What is needed –
Answer these questions from the text on automobile antennas below.
(a) Which parts of the vehicle separate the lower body portion from the roof portion?
(b) Where does the high frequency interference that hampered attempts to derive broadcast band signals from metallic automobile bodies originate?
(c) What type of antenna has been used extensively to receive signals in the A.M. broadcast band?

Supplied text –
*** Begin section ***
Referring now to FIG. 1 of the drawings, reference numeral 10
refers to the lower body portion of an automobile body, and
including the frame portion at or below the level of the decorative
finish moulding 22 which runs along the bottom edge of the
conventional automobile front windshield 14 and all portions of the
automobile in conductive contact therewith which do not extend
above the level of the decorative finish moulding 22. A decorative
strip extends around the window opening of "wraparound" windshields
in modern automobiles and having an upper portion 20 running along
the upper edge of the front windshield 14 and a lower portion 22
running along the lower edge of the front windshield 14. The side
portions 61 of the decorative strip are coextensive with and cover
a portion of the sideposts 18 of the motor vehicle. The sideposts
18 separate the lower body portion 10 from the upper body portion
or roof portion 16 of the motor vehicle. A conventional automobile
includes a rear view mirror 26 mounted on a mounting bracket 24
suspended from the upper body portion or roof portion 16 of the
automobile directly behind the center of the upper portion 20 of
the decorative strip and also behind the midpoint of the upper edge
of the windshield 14. The upper portion 20 of the decorative strip
extends along and closely adjacent to the upper edge of the front
windshield 20. The upper body or roof portion 16 of the motor
vehicle includes all the metallic roof portion forming the top
exterior surface of the automobile and all conductive material in
conductive contact therewith above the corner posts and top level
of the front windshield 14 covered by upper portion 20 of the
decorative moulding strip. The screws 29 which hold the mounting
bracket 24 suspended from the upper body portion or roof portion 16
make conductive contact with and therefore form part of the roof
portion 16. The antenna arrangement installed in accordance with
the principles of the present invention in the manner illustrated
in FIG. 1 is coupled to a receiver 30 capable of V.H.F. reception
in the manner shown in more detail in FIG. 3.
While attempts have been made to derive radio frequency signal
energy at broadcast band frequencies of 550 to 1600 kilocycles from
metallic bodies of automobiles as exemplified, for example, in U.S.
Pat. No. 2,353,111, such efforts have been largely unsuccessful for
several reasons including the pick up of undesirable signal
impulses representing high frequency interference originating in
the ignition system of the automobile itself and other surrounding
automobiles. Indeed, in the above-referred-to patent and in U.S.
Pat. No. 1,943,394, attempts were made to overcome this problem by
utilizing particular types of circuit arrangements or modifying the
antenna arrangement itself. The trend has been away from the
earlier attempted use of antenna arrangements utilizing direct
coupling to the metallic body of the automobile at A.M. broadcast
band frequencies because of the various deficiencies including
noise developed by such antennas. Presently a monopole antenna has
been used extensively for reception of signals in the A.M.
broadcast band and efforts have also been made to avoid coupling to
the automobile metal in the design of new antennas as, for example,
in U.S. Pat. No. 3,414,902.
*** End section ***
Source material –
*** Begin section ***
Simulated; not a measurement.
{"formula": "Sr5MnFe4O10", "space_group": "Fmmm", "property": "electric field gradients and quadrupole couplings", "method": {"name": "r²SCAN+U (U = 1.7 eV on Mn and 2.5 eV on Fe)", "program": "dft", "known_error": "In our tests on 74 crystals, none a known magnet or with a U, 83 quadrupole couplings lay typically 10% from the measured ones, but small ones can be far off, and in four salts with nearly degenerate d orbitals Fe's Mössbauer splittings were mostly 1.6 to 3 times too large."}, "notes": ["The gradients are for atoms at rest. Vzz is the tensor's principal value of largest size. A coupling is the size of eQVzz/h, for the isotope's tabulated quadrupole moment Q (Stone, IAEA, INDC(NDS)-0833, 2021). A site's number counts its element's sites in the structure's order.", "The gradients are those of the magnetic state, whose order, uneven filling of the orbitals or slight distortion can give a site a gradient or an asymmetry that the structure's symmetry forbids. Where it makes a site's atoms differ, the largest is given. An NQR line leaves out the hyperfine field of that order, which would split it.", "The remaining notes are on the crystal's structure and ground state.", "In our tests on oxides, the gap in r²SCAN with a U missed measured ones by 0.5 eV on average, and was about as often too wide as too narrow.", "r²SCAN+U can choose the wrong magnetic order, or give one to a crystal that really has none."], "caution": "Some of these results are doubtful; see the notes after them.", "structure": {"cell": {"a": 6.904, "b": 8.031, "c": 39.998}, "sites": [["Sr", "8f", 0.25, 0.25, 0.25], ["Sr", "16j", 0.25, 0.25, 0.0498], ["Sr", "16j", 0.25, 0.25, 0.1499], ["Mn", "4a", 0, 0, 0], ["Mn", "4b", 0, 0, 0.5], ["Fe", "8i", 0, 0, 0.0999], ["Fe", "8i", 0, 0, 0.2], ["Fe", "8i", 0, 0, 0.3], ["Fe", "8i", 0, 0, 0.4], ["O", "8h", 0, 0.2383, 0], ["O", "8i", 0, 0, 0.0488], ["O", "8i", 0, 0, 0.1501], ["O", "8i", 0, 0, 0.25], ["O", "8i", 0, 0, 0.3502], ["O", "8i", 0, 0, 0.4492], ["O", "16m", 0, 0.2474, 0.1], ["O", "16m", 0, 0.2498, 0.3]], "relaxed_in": "r²SCAN+U (U = 1.7 eV on Mn and 2.5 eV on Fe)", "starting_structure": "a calculated one from the Materials Project"}, "values": {"sites": {"Sr1": {"Vzz_1e21_V_per_m2": -3.95, "asymmetry": 0.08, "isotope": "87Sr", "quadrupole_coupling_size_MHz": 29.2, "highest_NQR_line_MHz": 4.86}, "Sr2": {"Vzz_1e21_V_per_m2": -3.88, "asymmetry": 0.08, "isotope": "87Sr", "quadrupole_coupling_size_MHz": 28.6, "highest_NQR_line_MHz": 4.77}, "Sr3": {"Vzz_1e21_V_per_m2": -3.96, "asymmetry": 0.09, "isotope": "87Sr", "quadrupole_coupling_size_MHz": 29.2, "highest_NQR_line_MHz": 4.86}, "Mn1": {"Vzz_1e21_V_per_m2": -3.32, "asymmetry": 0.81, "Vzz_axis": "along b (towards a neighbouring O)", "isotope": "55Mn", "quadrupole_coupling_size_MHz": 26.5, "highest_NQR_line_MHz": 7.23}, "Mn2": {"Vzz_1e21_V_per_m2": 15.3, "asymmetry": 0.26, "Vzz_axis": "along a", "isotope": "55Mn", "quadrupole_coupling_size_MHz": 122, "highest_NQR_line_MHz": 36.1}, "Fe1": {"Vzz_1e21_V_per_m2": 3.28, "asymmetry": 0.86}, "Fe2": {"Vzz_1e21_V_per_m2": 3.87, "asymmetry": 0.15}, "Fe3": {"Vzz_1e21_V_per_m2": 3.8, "asymmetry": 0.0}, "Fe4": {"Vzz_1e21_V_per_m2": 3.79, "asymmetry": 0.74}, "O1": {"Vzz_1e21_V_per_m2": 5.79, "asymmetry": 0.98, "isotope": "17O", "quadrupole_coupling_size_MHz": 3.58, "highest_NQR_line_MHz": 0.951}, "O2": {"Vzz_1e21_V_per_m2": 6.54, "asymmetry": 0.92, "isotope": "17O", "quadrupole_coupling_size_MHz": 4.05, "highest_NQR_line_MHz": 1.09}, "O3": {"Vzz_1e21_V_per_m2": -5.41, "asymmetry": 0.81, "isotope": "17O", "quadrupole_coupling_size_MHz": 3.35, "highest_NQR_line_MHz": 0.914}, "O4": {"Vzz_1e21_V_per_m2": -5.32, "asymmetry": 0.82, "isotope": "17O", "quadrupole_coupling_size_MHz": 3.3, "highest_NQR_line_MHz": 0.899}, "O5": {"Vzz_1e21_V_per_m2": -5.26, "asymmetry": 0.83, "isotope": "17O", "quadrupole_coupling_size_MHz": 3.26, "highest_NQR_line_MHz": 0.886}, "O6": {"Vzz_1e21_V_per_m2": -4.79, "asymmetry": 0.82, "isotope": "17O", "quadrupole_coupling_size_MHz": 2.97, "highest_NQR_line_MHz": 0.808}, "O7": {"Vzz_1e21_V_per_m2": -5.35, "asymmetry": 0.85, "isotope": "17O", "quadrupole_coupling_size_MHz": 3.31, "highest_NQR_line_MHz": 0.898}, "O8": {"Vzz_1e21_V_per_m2": -5.36, "asymmetry": 0.83, "isotope": "17O", "quadrupole_coupling_size_MHz": 3.32, "highest_NQR_line_MHz": 0.902}}}, "ground_state": {"method": "r²SCAN+U", "program": "dft", "energy_above_hull_meV_per_atom": 42, "magnetic_order": "ferrimagnetic"}, "notes_on_the_results": {"notes": ["By Löwdin's projections, Mn1's d orbitals hold 5.33 electrons, and dxy + dx²−y² − (dxz + dyz)/2 − dz² is +0.35, with z along the axis of Vzz; Mn2's d orbitals hold 5.27 electrons, and dxy + dx²−y² − (dxz + dyz)/2 − dz² is +0.07, with z along the axis of Vzz. These counts move charge from anions to cations, so they compare only between sites with like neighbours, and to about 0.03 electron. A positive imbalance makes Vzz more positive, but uneven p orbitals, which aren't counted, often outweigh it.", "Where the asymmetry is near 1, Vzz's sign and axis say little.", "The remaining notes are on the crystal's structure and ground state.", "The lowest calculated mixture of competing phases rests on the fitted energy of Fe, with which that metal's compounds are usually off by 0.1 eV for each of its atoms, and seldom by over 0.3. Alloys and other metal-rich compounds of Fe are left out in r²SCAN+U, and one of them might lower the mixture.", "The electrons with a U may settle in several states, and this is the lowest that a search found in this cell."]}, "run_times": {"this_property": ["r²SCAN+U single point with electric field gradients (40 atoms, 96 k-points, spin-polarised): 99 s on 16 vCPUs (AMD EPYC).", "r²SCAN+U single point (40 atoms, 96 k-points, spin-polarised): 3.0 min on 16 vCPUs (AMD EPYC).", "Together these used 75 vCPU-minutes."]}}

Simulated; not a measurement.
{"formula": "C16H17ClO2Sn", "space_group": "Cc", "property": "surface energy and band edges", "of": {"face": "(1 1 0)", "terminations": ["H, with half a plane of H at 0.23 Å and HC2 at 0.73 Å beneath it as cut", "H, with half a plane of H at 0.32 Å and H at 0.87 Å beneath it as cut"]}, "method": {"name": "r²SCAN+rVV10 on a slab", "program": "dft"}, "notes": ["The cut isn't flat, but goes round some atoms.", "The cut breaks no bond between nearest neighbours.", "The slab's two sides differ, so its energy and stress are their means, and any pair of numbers is in the order of the terminations.", "The slab is bare and stoichiometric. A learned potential (PET-OMat) chose its cut.", "The values leave out spin–orbit coupling.", "The remaining notes are on the crystal's structure and ground state.", "The gap in r²SCAN+rVV10 is typically 20 to 30% too narrow, by our tests."], "caution": "Some of these results are doubtful; see the notes after them.", "structure": {"cell": {"a": 11.899, "b": 12.24, "c": 10.725, "beta": 94.64}, "sites": [["Sn", "4a", 0.0041, 0.0581, -0.0009], ["H", "4a", -0.0244, 0.2138, 0.5441], ["H", "4a", 0.0021, 0.4353, 0.3574], ["H", "4a", 0.0522, 0.3429, 0.9168], ["H", "4a", 0.0894, 0.4825, 0.0835], ["H", "4a", 0.1446, 0.1052, 0.4553], ["H", "4a", 0.1617, 0.1489, 0.2262], ["H", "4a", 0.1602, 0.3043, 0.3731], ["H", "4a", 0.2012, 0.0213, 0.5781], ["H", "4a", 0.1988, 0.0375, 0.7989], ["H", "4a", 0.1992, 0.2973, 0.7762], ["H", "4a", 0.2601, 0.118, 0.9226], ["H", "4a", 0.2735, 0.4259, 0.6088], ["H", "4a", 0.3184, 0.0106, 0.3916], ["H", "4a", 0.3494, 0.0835, 0.6874], ["H", "4a", 0.3526, 0.2342, 0.536], ["H", "4a", 0.3419, 0.3109, 0.0988], ["H", "4a", 0.3849, 0.3884, 0.8012], ["C", "4a", 0.0062, 0.1948, 0.1218], ["C", "4a", 0.0031, 0.3683, 0.2915], ["C", "4a", 0.0926, 0.2071, 0.2169], ["C", "4a", 0.0916, 0.2938, 0.3009], ["C", "4a", 0.1326, 0.3843, 0.9279], ["C", "4a", 0.1628, 0.0205, 0.482], ["C", "4a", 0.1536, 0.4626, 0.0209], ["C", "4a", 0.2156, 0.3589, 0.8484], ["C", "4a", 0.239, 0.0343, 0.8939], ["C", "4a", 0.2576, 0.4851, 0.5342], ["C", "4a", 0.32, 0.4108, 0.862], ["C", "4a", 0.3418, 0.4893, 0.9553], ["C", "4a", 0.4175, 0.1424, 0.696], ["C", "4a", 0.4194, 0.228, 0.6111], ["C", "4a", 0.4277, 0.2839, 0.1264], ["C", "4a", 0.478, 0.3618, 0.2261], ["O", "4a", 0.0042, 0.0446, 0.6919], ["O", "4a", 0.4876, 0.3294, 0.3385], ["Cl", "4a", 0.42, 0.1447, 0.1745]], "relaxed_in": "r²SCAN+rVV10", "starting_structure": "a measured one from the Crystallography Open Database", "slab": {"atoms": 222, "thickness_A": 25.6, "surface_cell": {"a": 8.54, "b": 10.73, "gamma": 93.2}}}, "values": {"mean_surface_energy_J_per_m2": null, "ionisation_energy_eV": null, "electron_affinity_eV": null}, "ground_state": {"method": "r²SCAN+rVV10", "program": "dft", "energy_above_hull_meV_per_atom": 209, "magnetic_order": "none"}, "notes_on_the_results": {"notes": ["As cut, the slab has an electric field inside, from a polar cut or from charge that passes between its sides, and it wasn't relaxed. Another termination of this face needn't have one. Such a field tilts a slab's levels, and makes its energy depend on its thickness. So its figures are unreliable, and none is given as a value.", "The remaining notes are on the crystal's structure and ground state.", "Its volume ends 8% smaller than in the measured structure from which it began. The calculation leaves out thermal and zero-point expansion."], "on_the_method": {"known_error": "None applies, since it gives no value."}}, "run_times": {"this_property": ["The learned potential PET-OMat, first guess at the structure, which DFT may not use (74 atoms): 34 s on 4 vCPUs (Intel Xeon).", "The learned potential PET-OMat, screening and relaxations of candidate slabs, 8 runs: from 8 s (at most 128 atoms) to 17 min (at most 200 atoms, 8 faces) on 16 vCPUs (AMD EPYC), summing to 44 min.", "r²SCAN+rVV10 single point, 12 runs: from 13 s (74 atoms, 16 k-points) to 10 min (222 atoms, 49 k-points, cell with vacuum) on 16 vCPUs (AMD EPYC), summing to 21 min.", "r²SCAN+rVV10 relaxation in a fixed cell, 2 runs (4 k-points, cell with vacuum): 89 s (148 atoms, 11 steps) and 4.2 min (222 atoms, 19 steps) on 16 vCPUs (AMD EPYC).", "r²SCAN+rVV10 single point with band energies, 3 runs: from 11 s (74 atoms, 8 k-points, bands at 1 k-point) to 2.6 min (222 atoms, 4 k-points, bands at 14 k-points, cell with vacuum) on 16 vCPUs (AMD EPYC), summing to 3.0 min.", "HSE06 single point with band energies (74 atoms, 8 k-points, bands at 2 k-points): 38 s on 32 vCPUs (AMD EPYC).", "HSE06 single point (148 atoms, 4 k-points, cell with vacuum): 3.4 min on 16 vCPUs (AMD EPYC).", "Together these used 21 vCPU-hours.", "These runs were for 4 cuts of its faces together."]}}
*** End section ***
Task output –
(a) The sideposts.
(b) In the ignition systems of the automobile itself and of surrounding automobiles.
(c) A monopole antenna.